The leading historians of the day stepped up into leadership roles in the AHA. The lists read like a Who's Who of our profession. Take for example, February 1969. Officers elected for that year included C. Van Woodward (President), Robert R. Palmer (Vice President), Peter Gay, Felix Gilbert, and Charles F. Delzell. They are a reminder that no matter how busy we are with our careers and publishing, there was and is an obligation to serve the AHA. A professor at the University of Wisconsin served as the Chairman of the Committee on PhD Programs in History in the late 1960s, recruiting 75 historians to assist the AHA. This scholar, E David Cronon, was the father of William Cronon, also of the University of Wisconsin, and the current president of the American Historical Association.

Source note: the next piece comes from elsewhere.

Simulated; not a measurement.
{"material": "monolayer WSi₂N₄ on Pd(111)", "family": "contacts to monolayer semiconductors", "design": {"channel": "WSi2N4", "contact": "Pd", "face": null}, "system": "monolayer WSi₂N₄ on Pd(111)", "channel": "WSi₂N₄", "contact": "Pd", "contact_structure": "fcc", "contact_face": "(111)", "method": "One unstrained sheet on a slab of the contact, relaxed in r²SCAN+rVV10 by our DFT code, with 0.1 eV of Gaussian smearing, from a structure that the learned potential PET-MAD had chosen and relaxed. The free sheet's HSE06 band edges, with spin–orbit shifts from r²SCAN in VASP, are placed by the electrostatic potential at the sheet's innermost atoms. The values are the cells' weighted mean.", "check_against_measurements": {"summary": "Against published spectra of 18 monolayers on clean conductors (such as those of Bruix et al.), hole barriers were 0.20 eV off (root mean square, and 0.64 at worst), and the change from one channel to another 0.13 eV off, while three monolayer transistors' electron barriers (Xing et al. and Liu et al.) were 0.16 to 0.63 eV under the calculated ones. The change from one contact to another is much less sure: in those spectra it was 0.23 eV off, no better than predicting no change (0.20), and in devices, mostly of thicker flakes that were calculated as one sheet, it was 0.34 eV off against 0.42, a gain that rests on one laboratory's series, with only 5 of 14 large calculated changes measured at half their size or more. One more measured contact gave no result, as its relaxation didn't settle. A later comparison, with one spectrum each of MoSSe, WSSe, PtTe₂,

This short perspective has been a trip down "memory lane" for me, a reader of Perspectives since the late 1960s. It has made it possible to keep a pulse on the historical profession with minimal effort, made more important to what are now hundreds of members of the AHA who work outside of the academy either as historians or as interested outriders. For those two communities in particular, Perspectives has become the most important link to the historical craft, surpassing in importance academic journals and other newsletters.
James W. Cortada has been a member of the AHA since 1969 and is the author of over three dozen books. His most recent publication is The Digital Flood: The Diffusion of Information Technology across the United States, Europe, and Asia (Oxford University Press, 2012).